How I came to accept guns – to a point
I used to simply want guns gone. But then I met my fiancé, a professional machinist who loves target shooting. Turns out, I'm a good shot, too. Chris has shown me there may be a compromise on gun control: Before you can buy a gun, you should have to be carefully licensed.
Carolyn Kaster/AP
New York
I never liked guns. I didn’t grow up around them, and while I support deer hunting, I never saw a reason for anyone who’s not a cop or soldier to have a handgun, or semiautomatic, or anything other than a hunting rifle. Those kinds of guns are made to kill people, and no one should be killing people, except in the line of duty.
Then I met my fiancé. He didn’t have guns, but he had knives – mostly utilitarian, but a couple clearly designed for injuring people. He is a professional machinist, and he’s interested in anything carefully crafted from metal. His most expensive knives were in a safe, and he certainly didn’t carry them or brandish them or get them into any kind of situation where he would stab anyone. He saw them as a classic example of a machinist’s trade.
It’s weird, I thought, but I get it. Well-made gear is a lovely thing, whether it’s camping equipment, or fishing tackle, or furniture. There’s an element of design and care, and in the case of Chris’s knives, raw materials and handcrafting at the highest levels.
Then he bought a gun. A really scary-looking semiautomatic rifle like those carried by soldiers in Kevlar. And I was upset, for all the reasons I mentioned above. It seemed so unnecessary, and silly, in a way. And there’s always a risk of an accident or a theft.

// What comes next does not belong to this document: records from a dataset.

Estimates, from a fitted model

For each compound: ML-estimated formation enthalpy [eV/atom]; ML-estimated total thermal conductivity [W m⁻¹ K⁻¹]
C2/c FeH2TeO5 | -1.26 3.4
GdO4Cu | -1.83 4.9
Cd3HgSeS3 | -0.63 1.7
Be0.15Mg0.85H1.96 | -0.20 6.1
BBrF6 | -1.80 1.5
Si2Ru3Se10 | -0.53 5.6
Pbam Ce2CuIr5 | -0.62 7.2
Zn3Co | -0.12 32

Machine-learning estimates (not simulated directly)

Pd [#225], isolated Ag solute atom by ML-r²SCAN => solution energy E_sol (elemental solute reference) -0.01 eV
Approximate values from a learned model.

Calculations on monolayer GaS in contact with TaN(100) with ML-r2SCAN+rVV10 yield a work per unit area to rigidly separate the interface of 2.09 J/m^2.
Calculations on BeTe(110) covered by MnSi with ML-r²SCAN yield an interfacial energy of 2.33 J/m^2.
With ML-HSE06, we obtain for amorphous Sc-Mg-Si-O (cation ratio Sc:Mg:Si = 81:13:6) (remark: a learned potential made the glass) an estimated bandgap with tail states of 5.06 eV.
Calculations on the TaTe$_2$ bilayer with ML-r2SCAN+rVV10 (remark: this method failed a lab check) yield a separation work of 0.413 J/m^2.
Calculations on amorphous tantalum silicon magnesium oxide (Ta$_{0.38}$Si$_{0.32}$Mg$_{0.3}$O$_{1.89}$) with ML-r²SCAN (remark: a learned potential made the glass) yield a per-atom formation energy of -2.95 eV/atom.
Calculations on In0.1875Al0.625Ga0.1875N/In0.25Al0.75N on GaN(0001) with ML-HSE06 + spin-orbit coupling (remark: this method failed a lab check) yield a valence band lineup (In$_{0.1875}$Al$_{0.625}$Ga$_{0.1875}$N measured from In$_{0.25}$Al$_{0.75}$N) of -0.06 eV.
Calculations on amorphous Si-Ag-B (19 at.% Ag and 13 at.% B, balance Si) with ML-r2SCAN with HSE06's shift (remark: a learned potential made the glass; this method failed a lab check) yield an estimated E$_g$ (Tauc) of 1.01 eV.
With ML-r2SCAN+rVV10 with HSE06 band edges, we obtain for an orthorhombic AlInN$_2$(010) [wurtzite (10-10)]/cubic BaTe(100) heterostructure a valence band lineup (AlInN$_2$ measured from BaTe) of -0.69 eV.
With ML-r2SCAN+rVV10 with HSE06 band edges, we obtain for Se on Ca's site in Ca2Sn2Te3Se (space group P21/m) (remark: further charges may be stable) a donor level (+/0) above E$_v$ of 0.01 eV.
Calculations on cubic Mo$_3$Si(110) on tetragonal HgCdTe$_2$(100) [zincblende (110)] with ML-r2SCAN+rVV10 with HSE06 band edges (remark: this method failed a lab check) yield a φ$_{Bn}$ of -0.36 eV.
With ML-r²SCAN, we obtain for ZrPd4Ge2 (space group P42/mnm) a Drude plasma frequency of 3.66 eV.
With ML-HSE06, we obtain for a (010) slab of PrSb₃O₉ (space group Cmcm) (from the bulk band edges) (remark: 4f levels left out) an ionization potential of 8.37 eV.
With ML-HSE06, we obtain for CuAl3Te4 (space group I-4m2) a high-frequency dielectric constant of 7.30.
With ML-r2SCAN+rVV10, we obtain for TaN(11-20) (P-6m2) on rhombohedral ZnSnF$_6$(01-12) (remark: this method failed a lab check) an interface separation energy of 2.44 J/m^2.
With ML-r²SCAN, we obtain for Zr on H-terminated diamond(111) an interfacial energy of 0.76 J/m^2.
With an ML model of the study of adsorption in HSE06+D4 (starting from r2SCAN+rVV10's structures), we obtain for the (123) surface of SrAg6Sn6 (space group Immm) an O* adsorption energy ΔE$_{ads}$ (hybrid DFT, HSE06+D4) of 0.40 eV.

Na2AgBr2I    ML-estimated fundamental band gap    3.75 electron-volts
Ta4Ga3Ru3O19    ML-estimated static dielectric constant    19
Zr2Pd2Ni4P    ML-estimated Knoop hardness    7.6 gigapascals
ZrInNbS    ML-estimated electrical resistivity ρ    37 μΩ cm
Ca0.003Sr0.003Fe0.01Zn0.97Mg0.014CO3    ML-estimated optical refractive index    1.84
CeS1.96Te0.04    ML-estimated high-frequency permittivity    8.2
LaAl1.85Ni3.15    ML-estimated formation enthalpy    -0.60 eV per atom
Sr2LiGa3    ML-estimated Debye characteristic temperature    240 K
Li4Ga3NiH15    ML-estimated formation enthalpy    -0.08 eV per atom
orthorhombic H2Se (#57)    ML-estimated direct bandgap    3.70 electron volts
Na2RuCl6    ML-estimated formation enthalpy    -1.38 eV per atom
CaCS3    ML-estimated room-temperature thermal conductivity    1.36 W/(m K)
ML estimates for materials that may not exist (not first-principles results).

Calculations on a Cr4 Sm1 Sn4(100) slab [No. 86] with ML-DFT (r2SCAN) yield a surface energy γ of 0.95 J/m².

# Properties predicted by machine learning for real and hypothetical materials (not first-principles results)

We ran ML-r²SCAN with HSE06 band edges on a substitutional niobium impurity at the zirconium site in ZrO2 (#137) (remark: further charges may be stable) and found that its (0/-1) level relative to the valence band maximum is 4.46 eV.

When interstitial N in ZnCN2 (Pna21) is calculated with ML-r²SCAN with HSE06 band edges (remark: further charges may be stable), the (0/-1) level relative to the valence band maximum is 2.21 eV.

We ran ML-HSE06 on C on Ta's site in Ta2Ni3S8 (Pbam) (remark: further charges may be stable) and found that its (0/-1) level relative to the valence band maximum is 0.75 eV.

We ran ML-HSE06 on a substitutional silicon impurity at the nitrogen site in 2H beta-CuSCN (remark: further charges may be stable) and found that its (0/-1) level relative to the valence band maximum is 1.53 eV.

When a substitutional oxygen impurity at the fluorine site in BaSr3F8 (#221) is calculated with ML-HSE06 (remark: further charges may be stable), the (0/-1) level relative to the valence band maximum is 4.46 eV.

We ran ML-HSE06 on a substitutional strontium impurity at the titanium site in Pb7TiO16 (#47) (remark: further charges may be stable) and found that its (0/-1) level relative to the valence band maximum is 0.38 eV.

When N on Se's site in GaSe (R3m) is calculated with ML-r²SCAN+rVV10 with HSE06 band edges (remark: further charges may be stable), the (0/-1) level relative to the valence band maximum is 0.18 eV.

When the vanadium vacancy in Ag2VO2(PO4) (#2) is calculated with ML-r²SCAN with HSE06 band edges (remark: further charges may be stable), the (0/-1) level relative to the valence band maximum is 1.11 eV.

When Ge on P's site in Si3Ge21P32 (C2) is calculated with ML-r²SCAN with HSE06 band edges (remark: further charges may be stable), the (0/-1) level relative to the valence band maximum is 0.31 eV.

When Zr vacancy in PbZrO3 (Imm2) is calculated with ML-HSE06 (remark: further charges may be stable), the (0/-1) level relative to the valence band maximum is 0.75 eV.

When the copper vacancy in CuAlS2 (#122) is calculated with ML-HSE06 (remark: further charges may be stable), the (0/-1) level relative to the valence band maximum is 0.18 eV.

We ran ML-HSE06 on a substitutional platinum impurity at the scandium site in Sc2Se3 (#12) (remark: further charges may be stable) and found that its (0/-1) level relative to the valence band maximum is 0.71 eV.

When arsenic on the yttrium site in Y4AsP3 (#215) is calculated with ML-r²SCAN with HSE06 band edges (remark: further charges may be stable), the (0/-1) level relative to the valence band maximum is 0.83 eV.

When the selenium vacancy in BaAg2Se2 (#62) is calculated with ML-r²SCAN with HSE06 band edges (remark: further charges may be stable), the (0/-1) level relative to the valence band maximum is 1.56 eV.

When a substitutional lithium impurity at the calcium site in Ca2SiO4 (#14) is calculated with ML-DD-RSH-CAM (remark: further charges may be stable), the (0/-1) level relative to the valence band maximum is 2.25 eV.

When a substitutional antimony impurity at the bismuth site in sillenite Bi12SiO20 is calculated with ML-r²SCAN with HSE06 band edges (remark: further charges may be stable), the (0/-1) level relative to the valence band maximum is 3.29 eV.

When Si on Sb's site in ZnSb (Pbca) is calculated with ML-HSE06 (remark: further charges may be stable), the (0/-1) level relative to the valence band maximum is 0.00 eV.

When a substitutional arsenic impurity at the selenium site in AuPSe4 (#2) is calculated with ML-HSE06 (remark: further charges may be stable), the (0/-1) level relative to the valence band maximum is 1.00 eV.

We ran ML-HSE06 on a substitutional chromium impurity at the antimony site in CuIn3Sb2Te2 (#115) (remark: further charges may be stable) and found that its (0/-1) level relative to the valence band maximum is 0.16 eV.

When interstitial As in LiSiAsTe (Pca21) is calculated with ML-HSE06 (remark: further charges may be stable), the (0/-1) level relative to the valence band maximum is 1.12 eV.

We ran ML-HSE06 on N on S's site in BeB2S4 (C2221) (remark: further charges may be stable) and found that its (0/-1) level relative to the valence band maximum is 0.42 eV.

When a substitutional tantalum impurity at the gallium site in Cs2GaCl2F3 (#12) is calculated with ML-r²SCAN+rVV10 with HSE06 band edges (remark: further charges may be stable), the (0/-1) level relative to the valence band maximum is 6.06 eV.

We ran ML-r²SCAN+rVV10 with HSE06 band edges on a substitutional cobalt impurity at the barium site in BaAg2SnSeS3 (#1) (remark: further charges may be stable) and found that its (0/-1) level relative to the valence band maximum is 0.61 eV.

When F on Se's site in Mg5SeS4 (I4/mmm) is calculated with ML-r²SCAN with HSE06 band edges (remark: further charges may be stable), the (0/-1) level relative to the valence band maximum is 3.36 eV.

When the nitrogen vacancy in C12H23NO6 (#1) is calculated with ML-r²SCAN+rVV10 with HSE06 band edges (remark: further charges may be stable), the (0/-1) level relative to the valence band maximum is 4.32 eV.

We ran ML-HSE06 on a substitutional magnesium impurity at the dysprosium site in Dy2OSe2 (#14) (remark: further charges may be stable; 4f levels left out) and found that its (0/-1) level relative to the valence band maximum is 0.17 eV.

We ran ML-DD-RSH-CAM on a substitutional beryllium impurity at the boron site in MgB2C2 (#162) (remark: further charges may be stable) and found that its (0/-1) level relative to the valence band maximum is 0.18 eV.

We ran ML-r²SCAN+rVV10 with HSE06 band edges on Te on Cl's site in AlICl6 (P21) (remark: further charges may be stable) and found that its (0/-1) level relative to the valence band maximum is 2.02 eV.

When the cadmium vacancy in CdTe4N2H4Cl2 (#12) is calculated with ML-r²SCAN+rVV10 with HSE06 band edges (remark: further charges may be stable), the (0/-1) level relative to the valence band maximum is 0.27 eV.

When the sulfur vacancy in PtTi3S8 (#166) is calculated with ML-HSE06 (remark: further charges may be stable), the (0/-1) level relative to the valence band maximum is 0.61 eV.

When the cesium vacancy in CsGdZnS3 (#63) is calculated with ML-DD-RSH-CAM (remark: further charges may be stable), the (0/-1) level relative to the valence band maximum is 0.73 eV.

According to ML-DFT (r2SCAN), the (110) facet of barium strontium beryllium oxide BaSrBeO$_3$ in P2$_1$/c, monoclinic (from the bulk band edges) has an ionization potential of 3.97 eV.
Surrogate-model predictions for possibly hypothetical materials:

At the ML-DFT-r2SCAN level, monoclinic SrSn7N10 (Pc) shows an electronic polarizability of 39.7 Å³ per formula unit.

At the ML-DFT-r2SCAN level, monoclinic Y2Nb3Si4 (P21/c) shows a reflectivity (450 nm) of 45.6 %.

ML-HSE06 predicts that Li2BeSiTe4 [I-4] has a predicted least direct gap of 2.46 eV. ML-r2SCAN+U gives GaSnTaO6 [No. 163] a Poisson ratio of 0.285.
A fitted model's guesses for materials that may not exist (not simulated directly)

* Si/Si1−xGex (x = 0.25) interface (substrate: In0.25Al0.75As(001)): ML-HSE06 with spin–orbit coupling (remark: this method failed a lab check) valence band lineup (first layer measured from the second layer) -0.11 eV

Predictions of a model fitted to DFT (not first-principles results)

- RbBaPbNbO6 [#216]: ML-DD-r²SCANH with spin-orbit coupling energy by which the lowest direct gap exceeds the band gap with the DD-r2SCANH functional 0.024 eV
- RaAtF [#129]: ML-DD-r²SCANH with spin-orbit coupling energy by which the lowest direct gap exceeds the band gap with the DD-r2SCANH functional 0.000 eV
- PbTiO4 [#18]: ML-DD-r²SCANH with spin-orbit coupling energy by which the lowest direct gap exceeds the band gap with the DD-r2SCANH functional 0.027 eV
- barium metavanadate (BaV2O6) [#162]: ML-DD-r²SCANH with spin-orbit coupling energy by which the lowest direct gap exceeds the band gap with the DD-r2SCANH functional 0.144 eV
- HoTeBr2O2F3 [#36]: ML-DD-r²SCANH with spin-orbit coupling (remark: 4f levels left out) energy by which the lowest direct gap exceeds the band gap with the DD-r2SCANH functional 0.030 eV
- Na4SnP6O18 [#1]: ML-DD-r²SCANH with spin-orbit coupling energy by which the lowest direct gap exceeds the band gap with the DD-r2SCANH functional 0.060 eV
- AgHgOBr [Pm]: ML-DD-r²SCANH with spin-orbit coupling energy by which the lowest direct gap exceeds the band gap with the DD-r2SCANH functional 0.141 eV
- MgBe3O4 [#31]: ML-DD-r²SCANH with spin-orbit coupling energy by which the lowest direct gap exceeds the band gap with the DD-r2SCANH functional 0.018 eV
- Al4SnS7 [#7]: ML-DD-r²SCANH with spin-orbit coupling energy by which the lowest direct gap exceeds the band gap with the DD-r2SCANH functional 0.167 eV
- Cs2NaAsS4 [#12]: ML-DD-r²SCANH with spin-orbit coupling energy by which the lowest direct gap exceeds the band gap with the DD-r2SCANH functional 0.018 eV
- BaHgO2 [#140]: ML-DD-r²SCANH with spin-orbit coupling energy by which the lowest direct gap exceeds the band gap with the DD-r2SCANH functional 0.281 eV
- SrGa2SnPbBr10 [Cm]: ML-DD-r²SCANH with spin-orbit coupling energy by which the lowest direct gap exceeds the band gap with the DD-r2SCANH functional 0.052 eV
- GdLuO3 [P-1]: ML-DD-r²SCANH with spin-orbit coupling energy by which the lowest direct gap exceeds the band gap with the DD-r2SCANH functional 0.029 eV
- sodium hexafluoroniobate (NaNbF6) [#148]: ML-DD-r²SCANH with spin-orbit coupling energy by which the lowest direct gap exceeds the band gap with the DD-r2SCANH functional 0.007 eV
- RbPrZnTe3 [#63]: ML-DD-r²SCANH (remark: 4f levels left out) energy by which the lowest direct gap exceeds the band gap with the DD-r2SCANH functional 0.034 eV
- Sc2ThO4Te [#123]: ML-DD-r²SCANH with spin-orbit coupling energy by which the lowest direct gap exceeds the band gap with the DD-r2SCANH functional 0.158 eV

# Output of a DFT surrogate for known or invented materials (not simulated directly)

ML-HSE gives Ca3Cd4Ge3Se4S6 in Pbca an ion-clamped dielectric constant of 6.41. ML-r2SCAN+rVV10 predicts that 1L indium monoselenide on a nickel disilicide (110) electrode has a rigid work of separation of 0.33 J/m2. ML-r2SCAN+rVV10 predicts that 1L tungsten disulfide on an iron(110) electrode has a rigid work of separation of 1.38 J/m2. ML-r2SCAN+rVV10 with HSE06 band edges gives P63/mmc Zr(0001) on Fd-3m Ge(100) (remark: this method failed a lab check) an n-SBH of 0.57 eV. ML-r²SCAN predicts that KNaTcH$_{9}$ in Pnma has an ion-clamped dielectric constant of 2.87. ML-r²SCAN gives Cs$_{2}$NaSbF$_{6}$ in C222$_{1}$ (at T = 300 K) a phonon thermal conductivity of the isotopically pure crystal of 0.59 W/m·K. ML-r²SCAN gives an isolated Sn solute atom in silver a ΔH$_{sol}$ (elemental solute reference) of 0.04 eV. ML-r²SCAN predicts that ordered Hf$_{0.5}$Ti$_{0.5}$As in P6$_{3}$mc has an estimated band gap E$_{g}$ of 0.00 eV. ML-HSE gives the (010) Zn$_{2}$NiFe$_{3}$O$_{8}$ surface in Pca2$_{1}$ (from the bulk band edges) an ionization energy of 6.46 eV. ML-r2SCAN+rVV10 with HSE06 band edges gives titanium disilicide (021) [Cmcm] deposited on indium phosphide (110) [F$\bar{4}$3m] (remark: this method failed a lab check) an n-SBH of 0.16 eV. ML-r²SCAN predicts that Y$_{6}$Si$_{10}$Sb$_{5}$Pd$_{9}$ in Ibam has an estimated band gap E$_{g}$ of 0.00 eV. ML-r²SCAN predicts that Fe$_{6}$IrPt$_{5}$ in Immm (remark: without LO-TO splitting) has a top zone-centre optical mode of 250 cm-1.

Values estimated by a neural network for materials that may not exist (not calculations)

We ran ML-r2SCAN meta-GGA on a Rb$_2$CaPb$_2$UO$_9$(10$\bar{1}$0) slab (space group P$\bar{3}$m1, no. 164) and found that its ionization energy is 5.92 eV.
We ran ML-r²SCAN and r²SCAN+rVV10 on SrGeF$_4$ (space group P$\bar{1}$, no. 2) and found that its static dielectric constant is 9.2.
We ran ML-r²SCAN with HSE06 band edges on a vanadium dopant on a Bi site in half-Heusler HoPdBi (growth conditions most conducive to defect formation) (remark: further charges may be stable) and found that its E$_{form}$ (E$_F$ at midgap) is 1.78 eV.
When CaGd2O4 (space group Pnma) (at 300 K) is calculated with ML-r2SCAN meta-GGA, the κ$_L$ (isotopically pure) is 2.18 W/(m·K).
We ran ML-r2SCAN meta-GGA on a-Si$_{18.5}$Al$_{12.3}$Y$_{5.4}$O$_{63.7}$ (remark: a learned potential made the glass) and found that its energy of formation (E$_{form}$) is -3.11 eV atom⁻¹.
We ran ML-r2SCAN meta-GGA on Ca$_2$Te$_3$O$_8$ (space group C2/c, no. 15) and found that its r2SCAN-BTE orientationally averaged lattice thermal conductivity at room temperature in the isotopically pure limit is 1.63 W/(m·K).
We ran ML-HSE06 hybrid DFT on Mg on In's site in In3AlSb4 (space group P-43m) (remark: further charges may be stable) and found that its transition level ε(0/-1) measured from the VBM is 0.03 eV.
We ran ML-r2SCAN meta-GGA on a Si$_6$As$_8$Se$_3$(2$\bar{1}$$\bar{1}$3) slab (space group P31m, no. 157) and found that its surface formation energy is 0.52 J/m2.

Chris uses his gun to go to the range and target shoot. He’s a good shot, and he enjoys it. And I’ve gone with him, and it turns out I’m a good shot, and I enjoy it, too. Chris is obsessed with gun safety: He never keeps it loaded, he always has the safety on, and he has drilled it into me to never point the gun at anyone – even if it’s empty. He’s adamant that when we have children we will always have a proper gun safe and trigger locks, and that we will teach our child how dangerous guns are.
His affection for guns is just like his affection for knives. They are masterpieces of engineering and mechanical design, and the machining of quality guns is a real craft. For Chris, target shooting is both a sport and a way to appreciate his own machinist trade.
I’m all right with his guns now, after a long period of discussion with him. He is not planning to use the gun for self-protection, he does not brag about having guns, he understands their potential horror, and strongly dislikes shooter video games and movies that glorify guns.
But here’s the caveat. I know Chris. I have seen him at his best and his worst. I trust him to own a weapon made to kill, and to understand the responsibility that comes with it. I don’t feel that way about anyone else.
There is one more thing that Chris likes about his gun. It makes him feel tough. He’s kind of a manly man, and firepower, whether you intend to use it or not, is a pretty manly thing. This is the tiniest part of why Chris is a gun owner, but it’s there, and it’s the part that I don’t like, and that I can’t approve of.
So, along with not trusting other gun owners to handle their guns properly, I also don’t trust them to shake off that feeling of power that a gun gives them – power over other lives. In the end, that’s the real problem with guns – their corrupting force.
I used to simply want guns gone, but Chris has taught me there may be a compromise. Before you can buy a gun, you should have to be carefully licensed, the way you are to drive a car. Owning a gun gives you added power, and therefore added responsibility to society. You want a gun? Take a training course, pass a safety test, prove you own locks, and update your license every few years.
This way the people who own guns are likely to be those who take them seriously, and gun owners will be better informed about gun safety. But more important, we will send a message that owning a gun is a serious business. Guns are made to kill. It’s better to treat them that way instead of pretending they could ever all disappear.
Emily D. Johnson works in product development for a New York technology firm. She has an MFA from the University of Minnesota and a bachelor's degree in geology from Princeton University.